If you know how compound interest works, you’re in good company. Einstein referred to it as the eighth wonder of the world. Compound anything at 10% for 60 years and you have 300 times more than what you started with. Do that with your money and you’re a genius.
Time and money are the key ingredients in this magical formula. Unfortunately, you usually don’t have money when you’re young, and you have less time when you’re older. Compounding for 20 years—a long time, no doubt—at 10% gives you just over 6X your money. But it’s not until years 40 (45X at 10%) and 50 (117X at 10%) when compounding really kicks in—and I mean big-time.

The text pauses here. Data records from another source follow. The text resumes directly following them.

# Predictions of a model fitted to DFT for materials that may not exist (not simulated directly)

Crystal; Space group; Functional; Remark; Result
Sn3AlTi2(010) surface; Amm2, #38; ML-r2SCAN meta-GGA; -; surface energy γ 1.10 J m⁻²
IrCePH; P4/nmm, #129; ML-r2SCAN meta-GGA; -; bulk modulus B0 112 GPa
CdCN2(11-20) on an AlN(0001)A substrate; -; ML-r²SCAN+rVV10 with HSE06 band edges; -; hole barrier from CdCN2 into AlN 0.74 eV
Ir(001) on V2C(111) (ζ-Fe2N structure); -; ML-r²SCAN+rVV10; this method failed a lab check; work of interfacial separation per unit area 5.10 J m⁻²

Formula & Symmetry & Case & Method & Lattice thermal conductivity in 100 nm grains [W/(m K)] \\
\hline
Hf$_{4}$MgUAl$_{2}$O$_{15}$ & P1, triclinic & at 300 K & ML-DFT-r2SCAN & 2.85 \\
Ag$_{2}$ZnSiTe$_{2}$S$_{2}$ & C2/m, monoclinic & at 300 K & ML-DFT-r2SCAN & 0.52 \\
K$_{3}$Na$_{3}$Y$_{4}$Sc$_{2}$S$_{12}$ & P2$_{1}$2$_{1}$2$_{1}$, orthorhombic & at 300 K & ML-r²SCAN+rVV10 & 1.47 \\
PrVO$_{3}$ & P2$_{1}$/c, monoclinic & at 300 K & ML-r²SCAN+U & 3.73 \\
PtSe3I & Pmna & at 300 K & ML-r²SCAN+rVV10 & 1.61 \\
ThS$_{2}$ & P-3m1, trigonal & at 300 K & ML-r²SCAN+rVV10 & 4.9 \\
Ba2SrH6 & Pnma & at 300 K & ML-DFT-r2SCAN & 2.54 \\
Ba$_{2}$LaTaO$_{6}$ & I4/m, tetragonal & at 300 K & ML-DFT-r2SCAN & 1.25 \\
SiSnC$_{2}$ & P1, triclinic & at 300 K & ML-DFT-r2SCAN & 13.8 \\
AgTlAl$_{4}$S$_{8}$ & R3m, rhombohedral & at 300 K & ML-DFT-r2SCAN & 1.70 \\
RaFe$_{2}$(Nb$_{2}$O$_{7}$)$_{2}$ & P-1, triclinic & at 300 K & ML-r²SCAN+U & 1.55 \\
Y$_{2}$Cr$_{2}$GeP$_{2}$PbO$_{12}$ & P-1, triclinic & at 300 K & ML-r²SCAN+U & 1.36 \\
AlSiO3(OH) & P21/c & at 300 K & ML-DFT-r2SCAN & 12.0 \\
CsNaTiNiBr$_{6}$ & P-1, triclinic & at 300 K & ML-r²SCAN+U+rVV10 & 0.48 \\
BaSrZnTe$_{3}$As$_{3}$ & P-1, triclinic & at 300 K & ML-DFT-r2SCAN & 0.58 \\
topaz (Al$_{2}$SiO$_{4}$F$_{2}$) & - & at 300 K & ML-DFT-r2SCAN & 13.5 \\
LuMg$_{4}$ScNb$_{2}$N$_{8}$ & P-1, triclinic & at 300 K & ML-DFT-r2SCAN & 4.8 \\
TeAu2SiSe4 & I222, No. 23 & 300 K & ML-r²SCAN+rVV10 & 0.73 \\
MnScO$_{3}$ & P6$_{3}$cm, hexagonal & at 300 K & ML-r²SCAN+U & 5.9 \\
CaGa2S4 & Cccm & at 300 K & ML-DFT-r2SCAN & 2.26 \\
MgI$_{2}$ & P-62m, hexagonal & at 300 K & ML-r²SCAN+rVV10 & 1.34 \\
Tl4Se3ICl3 & C2/c & at 300 K & ML-r²SCAN+rVV10 & 0.366 \\
Ca$_{4}$PtO$_{6}$ & R-3c, rhombohedral & at 300 K & ML-DFT-r2SCAN & 3.16 \\
AgGa(SeO$_{4}$)$_{2}$ & C2/m, monoclinic & at 300 K & ML-r²SCAN+U & 1.22 \\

Surrogate-model predictions for materials that may not exist (not simulated directly)

Task: estimate the ML-r2SCAN+rVV10 result for Fm-3m PbS(111) on P21/m Ta2Se3(10-1) (remark: this method failed a lab check).
Answer: ideal work of separation (W_sep) 0.33 J m-2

{"formula": "Sb28Te72 glass (at.%)", "xc": "ML-HSE06", "remark": "a learned potential made the glass", "estimated electronic gap not counting tail states [eV]": 1.10}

You could give this gift that keeps on giving to a grandchild. If you’ve got the money, they’ve got the time. An irrevocable trust where the money compounds untouched for 40 to 60 years would do the trick. Buy the Vanguard Wellington fund or the Vanguard Wellesley fund.
The Vanguard Wellington fund, from its inception on July 1, 1929, has returned 8.29% a year. Not quite 10%. But compounding 8% over 80 years turns $10,000 into $4.7 million. The Vanguard Wellesley fund, from its inception on July 1, 1970, has returned 10.19% a year. Compounding 10% over 40 years turns $10,000 into $452,000.
I think Einstein would agree that’s not a bad way to think about accumulating wealth for your family.